Excluding sociopaths, the natural response to making a large mistake is a mixture of fear, stress and overwhelming embarrassment but don't allow yourself endless self-flagellation. Short of turning up at the wrong venue for your mum's funeral (that one will haunt me for a lifetime, trust me), this should last about 10-15 excruciating seconds. Use this time to check that the ground hasn't opened up to swallow you. After that, it should pass. Sometimes, for all sorts of reasons, it doesn't pass. Emotionally, we get stuck here. When this happens, abort! Get out and away from the situation - go for a run, with headphones on (if safe); talk to a friend; mow the lawn. Something, anything, to get away. Which brings me nicely to: 

Step 2: Oops I Did it Again... but Apply Some Perspective 

Ok, so your sister-in-law found you stuck, half-naked, in the most awkward yoga position (plow pose, before you ask). It's not the end of the world - although it felt like it at the time. So you accidently deleted a file, forgot to book a room for the meeting or left a huge typo in your report. Keep this in perspective. At absolute worst, it's a yellow card; it's not a straight red and a sending off. You may not be out of the woods yet, but at least you have the potential beginning of a great story to tell (If not me, I bet my sister-in-law dines out on that story every time I'm mentioned!) .

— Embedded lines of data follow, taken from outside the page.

Surrogate-model predictions

Pb(111) on CaSnO3(001) (orthorhombic perovskite structure) | ML-estimated r2SCAN+rVV10 (remark: this method failed a lab check: a work of adhesion's change between two substrates) | reversible work per unit area to separate the interface into two free surfaces: 0.82 J/m^2
MoN (112̄0) on Sn (101) | ML-estimated r2SCAN+rVV10 | work per unit area to separate the interface into two free surfaces: 2.09 J/m^2
V₆Si₅ (010) on tetragonal MoO₂ (101) | ML-estimated r2SCAN+rVV10 | work per unit area to separate the interface into two free surfaces: 2.72 J/m^2
Im-3m Fe(110) on R-3m CuAlO2(01-12) | ML-estimated r2SCAN+rVV10 (remark: this method failed a lab check: work of separation) | work per unit area to separate the interface into two free surfaces: 1.57 J/m^2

Surrogate-model predictions

Compound; Theory; Remark; Work of separation [J/m²]
fcc Ni (110)/orthorhombic Nb3B4 (001) junction; ML-r2SCAN+rVV10; -; 4.32
orthorhombic ZnSb (010)/cubic CaS (100) junction; ML-r2SCAN+rVV10; -; 0.36
pyrochlore Gd2Ti2O7 (100)/monoclinic TaON (100) junction; ML-r2SCAN+rVV10; -; 1.71
Pb (001) on a tugarinovite-type MoO2 (−101) substrate; ML-r2SCAN+rVV10; this method has passed no lab check, and failed one on pairs that react; 0.58
MoSi2-type OsAl2 (101)/SiO2 (100) (I-42d) junction; ML-r2SCAN+rVV10; -; 2.23
cubic YPt3 (100)/fcc Al (111) junction; ML-r2SCAN+rVV10; -; 4.46
cubic Fe (100)/Heusler Co2MnGe (111) junction; ML-r2SCAN+rVV10; -; 4.91
tetragonal Fe2B (101)/tetragonal BaTiO3 (110) junction; ML-r2SCAN+rVV10; this method failed a lab check: work of separation; 1.25
P63/m Si3N4(0001) on P-3m1 MgBr2(0001); ML-r2SCAN+rVV10; -; 0.27
A15 Cr3Si (100)/orthorhombic ScGe (111) junction; ML-r2SCAN+rVV10; -; 3.16
Ta (110) on a rock salt-type CaO (110) substrate; ML-r2SCAN+rVV10; this method failed a lab check: a work of adhesion's change between two substrates; 1.94
I4/mcm Zr2Si(101) on I4/mcm TiSb2(101); ML-r2SCAN+rVV10; -; 3.24
cubic AuZn (111)/bcc V (110) junction; ML-r2SCAN+rVV10; -; 3.49
fcc Rh (111)/cubic CoGa (111) junction; ML-r2SCAN+rVV10; -; 4.34
I41md NbAs(101) on Fm-3m Co2FeAl(111); ML-r2SCAN+rVV10; -; 3.63
rhombohedral RbDyO2 (10-14)/rhombohedral Ba2NF (01-12) junction; ML-r2SCAN+rVV10; -; 0.55
cubic VN (100)/marcasite-type CuSe2 (101) junction; ML-r2SCAN+rVV10; -; 1.22
rhombohedral As (0001)/L12 NbIr3 (111) junction; ML-r2SCAN+rVV10; -; 2.18
tetragonal PdHg (111)/hexagonal Ru2B3 (10-10) junction; ML-r2SCAN+rVV10; -; 2.94
Pnma Cr3C2(100) on F-43m TiNiSn(110); ML-r2SCAN+rVV10; this method failed a lab check: work of separation; 3.88
hexagonal Tc (0001)/orthorhombic PtGe (101) junction; ML-r2SCAN+rVV10; -; 3.63
rhombohedral Ni3S2 (10-11)/cubic Pd3Sn (110) junction; ML-r2SCAN+rVV10; -; 2.09
Imm2 Cu2SnTe3(101) on Fm-3m PbF2(111); ML-r2SCAN+rVV10; this method failed a lab check: work of separation; 0.44
Pm-3m Cu3Au(110) on P-4m2 Si3Ge(110) [diamond structure (100)]; ML-r2SCAN+rVV10; this method failed a lab check: work of separation; 2.69
fcc Ag (111)/rhombohedral KLaO2 (0001) junction; ML-r2SCAN+rVV10; this method failed a lab check: work of separation; 0.39
hexagonal V2AlC (0001)/tetragonal Mo5Si3 (100) junction; ML-r2SCAN+rVV10; -; 5.06
Ta (110) on a MoN-terminated δ-MoN-type MoN (11−20) substrate; ML-r2SCAN+rVV10; this method has passed no lab check, and failed one on pairs that react; 4.88
tetragonal NdOBr (001)/orthorhombic KO (111) junction; ML-r2SCAN+rVV10; -; 0.21
WC-type ZrTe (11-20)/tetragonal Ti5Si4 (100) junction; ML-r2SCAN+rVV10; -; 2.28
rhombohedral Ni3Se2 (11-20)/tetragonal Mo5Si3 (110) junction; ML-r2SCAN+rVV10; -; 4.17
hexagonal Pt2Ge (11-21)/orthorhombic Na2PtO2 (001) junction; ML-r2SCAN+rVV10; this method failed a lab check: work of separation; 0.88
Pm-3m KTaO3(110) on Fm-3m SnTe(110); ML-r2SCAN+rVV10; -; 0.51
Estimates for ideal, clean interfaces

We ran ML-predicted r2SCAN+rVV10 on monoclinic ZnSiO3(100) on an orthorhombic Ag2SeO4(001) substrate and found that its work of separation is 0.99 J/m².
When P63/mmc LiO(10-10) on P21/c NdSe2(100) is calculated with ML-predicted r2SCAN+rVV10, the work of separation is 0.67 J/m².
When hexagonal Zr(10-10) on a monoclinic Pd5B2(100) substrate is calculated with ML-predicted r2SCAN+rVV10, the work of separation is 4.66 J/m².
When monoclinic Ga2O3(100) on a zinc-blende BeTe(110) substrate is calculated with ML-predicted r2SCAN+rVV10, the work of separation is 0.29 J/m².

Machine-learning estimates, not calculations

At the ML-predicted HSE level, the Cᵢ-Naᵢ complex in zinc-blende ZnS (F-43m, #216) (remark: shallow levels aren't counted) shows a donor ionization energy (1+/0) of 1.4 eV.
At the surrogate HSE level, the As_Si-Pd_Si complex in diamond cubic Si (remark: shallow levels aren't counted) shows an Ec − ε(0/1-) of 0.12 eV.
Estimated by a model fitted to DFT

PtAl(110)/Co2FeAl(110) interface; ML-predicted r2SCAN+rVV10; interfacial work of separation 3.5 J/m2
Fm-3m K2SnCl6(110) on R3m InSe(0001); ML-predicted r2SCAN+rVV10; interfacial work of separation 0.1 J/m2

These calculated values have been blurred a little, so none is exact.

Modelling vacancy-assisted diffusion of substitutional molybdenum on niobium sites in bcc Nb with approximate r2SCAN, one finds that the diffusional activation energy is 4.0 eV.
For the F interstitial at the interface between Si0.75Ge0.25 and the Si(001) substrate (at a coverage of 1.69 × 10¹⁴ atoms cm⁻²) (remark: the alloy is an ordered stand-in), the approximate r2SCAN partition energy in Si0.75Ge0.25 relative to Si is about -0.07 eV.
The approximate r2SCAN prediction for the partitioning energy (bulk Ge minus bulk Si) of indium substituted for germanium or silicon at the interface of Ge grown on Si(111) (at a coverage of 1.95 × 10¹⁴ atoms cm⁻²) is about -0.5 eV.
Here the binding energy of the complex for neutral defects (> 0 is attractive) for Bi on Ge's site next to interstitial O in diamond-cubic Ge (Fd-3m) is given by approximate HSE06 as about -0.2 eV.
The approximate r2SCAN binding energy of the complex for Ta_Hf′′′′ + Zr_Hf^× → (Ta_Hf–Zr_Hf)′′′′ (> 0 is attractive) for the zirconium–tantalum complex (Zr_Hf–Ta_Hf) in HfO2 (Pca2_1, #29) (remark: some electrons of Ta_Hf–Zr_Hf(-4) may be the host's own; some electrons of Ta_Hf(-4) may be the host's own) is 0.27 eV.

Estimated by a model fitted to DFT

crystal & symmetry & system & theory & result \\
\hline
monoclinic HfO2 & - & single Re atom replacing Hf immediately neighbouring a single Y atom replacing Hf & surrogate HSE06 & binding energy for E_F pinned at mid-gap 0.33 eV \\
bixbyite In2O3 & - & interstitial Fe atom directly beside the Mo-on-In substitution & ML-predicted HSE06 & complex binding energy, Mo_In(+2) + Fe_i(+1) → Mo_In–Fe_i(+3) -0.52 eV \\
alpha-Al2O3 & R-3c & F substituting for O paired with a Ni atom at an interstitial site & surrogate HSE06 & binding energy for all-neutral constituents 1.45 eV \\
4H-SiC & - & Cr occupying one Si site immediately neighbouring substitutional C on the Si site & surrogate HSE06 & reaction energy gain for C_Si(0) + Cr_Si(+1) → C_Si–Cr_Si(+1) 0.27 eV \\
β-Ga2O3 & C2/m & interstitial F and one C atom in an interstitial position on neighbouring sites & surrogate HSE06 & complex binding energy for total charge -1 0.61 eV \\
germanium & - & As_Ge-Co_i complex & estimated HSE06 & binding energy (positive if they attract) (Fermi level at mid-gap) -0.38 eV \\
hexagonal GaN & - & complex of an interstitial Co atom and F at a site normally held by N at nearest-neighbour separation & ML-HSE06 & fixed-charge binding energy (q = +1) 0.84 eV \\
HfZrO4 & Pc & nearest-neighbour pair of a vacancy left by a missing O atom and Cu substituting for Zr, an ordered alloy & ML-HSE06 & binding energy of the -1 complex 2.39 eV \\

Surrogate-model predictions

Within ML-hybrid DFT (HSE06), the Ge_{Y}-Be_{i} complex in cubic Y2O3 in Ia-3 (remark: shallow levels aren't counted) is found to have a transition level ε(3+/+) measured from the VBM of 2.97 eV.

Surrogate-model predictions

P63/mmc Ti2GaC(0001) on Pnma Sr2Si(001)
functional: estimated r²SCAN+rVV10
remark: this method failed a lab check: work of separation
work of separation (WoS): 1.9 J m-2

Immm K<sub>2</sub>PtS<sub>2</sub>(011) on a Pmc2<sub>1</sub> InGaN<sub>2</sub>(100) [wurtzite (11-20)] substrate
functional: estimated r²SCAN+rVV10
work of separation (WoS): 0.7 J m-2

Pm-3m TbHg(100) on a P4/mbm V<sub>3</sub>B<sub>2</sub>(100) substrate
functional: estimated r²SCAN+rVV10
work of separation (WoS): 3.7 J m-2

P4/mcc NbTe<sub>4</sub>(100) on an I-42m Zr<sub>3</sub>GeO<sub>8</sub>(101) substrate
functional: estimated r²SCAN+rVV10
remark: this method failed a lab check: work of separation
work of separation (WoS): 0.6 J m-2

P4/mmm MnGa(001) on a Pm-3m TiIr<sub>3</sub>(111) substrate
functional: estimated r²SCAN+rVV10
work of separation (WoS): 4.7 J m-2

P6/mmm TaB<sub>2</sub>(0001) on an I4/mcm Hf<sub>2</sub>Si(211) substrate
functional: estimated r²SCAN+rVV10
work of separation (WoS): 4.8 J m-2

Fm-3m CsF(110) on a F-43m LiAlSi(110) substrate
functional: estimated r²SCAN+rVV10
work of separation (WoS): 0.8 J m-2

Pmmn RuB<sub>2</sub>(100) on a Pmmn Cu<sub>3</sub>Al(021) substrate
functional: estimated r²SCAN+rVV10
work of separation (WoS): 3 J m-2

Estimated by a model fitted to DFT

Compound & Method & Remark & Ideal work of separation [J/m²] \\
\hline
cubic BP(100)/cubic CdTe(100) interface & estimated r²SCAN+rVV10 & - & 1.6 \\
hexagonal Re(10-10)/cubic PmPo(100) interface & estimated r²SCAN+rVV10 & - & 2.5 \\
NaCl-type TbAs(100)/hexagonal Re(0001) interface & estimated r²SCAN+rVV10 & - & 2.5 \\
cubic PrH$_{2}$(110)/L12 ThRh$_{3}$(111) interface & estimated r²SCAN+rVV10 & - & 2.5 \\
NiAl(110) on top of rhenium trioxide-structured ReO$_{3}$(110) & estimated r²SCAN+rVV10 & this method has passed no lab check, and failed one on pairs that react & 1.2 \\
orthorhombic SrGd$_{2}$O$_{4}$(001)/orthorhombic YF$_{3}$(010) interface & estimated r²SCAN+rVV10 & - & 1.2 \\
P6/mmm TaB2(10-11) on R-3m ScAlCO(10-11) & estimated r²SCAN+rVV10 & this method failed a lab check: work of separation & 1.8 \\
orthorhombic Ag$_{3}$Sn(001)/hexagonal Zr(10-10) interface & estimated r²SCAN+rVV10 & - & 2.7 \\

Machine-learning estimates, not calculations

## TiB(210) (Pnma)/CaBr2(100) (Pnnm)
ML-estimated r2SCAN+rVV10 results
remark: this method failed a lab check: work of separation
work of separation: 0.69 J/m²

## Th(111) (Fm-3m)/YbHg(100) (Pm-3m)
ML-estimated r2SCAN+rVV10 results
work of separation: 2.11 J/m²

Machine-learning estimates, not calculations

formula; functional; remark; separation work [J/m^2]
film of R-3m Bi2Te2S(0001) on P-3m1 BaMg2P2(0001); surrogate r2SCAN+rVV10; -; 0.6
film of P4/mmm MnGa(001) on Pm-3m PbTiO3(100); surrogate r2SCAN+rVV10; this method failed a lab check: work of separation; 2.5
film of P-3m1 ZrSe2(0001) on P63/mmc WSe2(0001); surrogate r2SCAN+rVV10; -; 0.3
film of P4/mmm NbRu(101) on Pnma YF3(010); surrogate r2SCAN+rVV10; this method failed a lab check: work of separation; 1.2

Step 3: Release Your Inner Disney and 'Let It Go' 

As with all things, there's going to be a consequence to your actions. And this is where you can be your own worst enemy - trapped in the cell of your own mind. Your dark side takes over, sending you to a state of agony and stressing you as much as it can (which, ironically, can cause future mistakes at a later date). In this instance, confront your own worse-case scenario head on, make peace with it and then - finally - move on. You'll quickly file that worse-case scenario under "Probably Won't Happen." 

Step 4: Sorry Seems to Be The Hardest Word - but Apologise for Real

This one really speaks for itself. Do it early and do it sincerely. Do NOT wait to get forced into doing this and definitely don't do the, "I really feel I should apologise" or "I'm sorry you feel I..." lines that the politicians go down. Sometimes - most times hopefully - it's enough. You 'fess up with no excuses. No long-winded explanations. Just owning it. No beating yourself up. 

Step 5: Can We Fix It? (Bob the Builder or not)...Yes You Can

Now the work begins to earn back the trust. Deliver on fixing it. And the best way? By constantly delivering good work your mild slip-up will soon be forgotten. The bottom line is this: one mistake does not define you or consign you to the scrapheap of work. Who remembers Akio Morita? His invention was a rice cooker and it was rubbish. He sold about 100 of them. And rightly so. They were rubbish. Akio apologised and went back to redesigning until he was happy with his product. Akio's company is called Sony. 

So, my point is this: we all mess up, we all fail. Reinvent yourself, move pass that mistake; you are not defined by one photograph. And of course, I love you!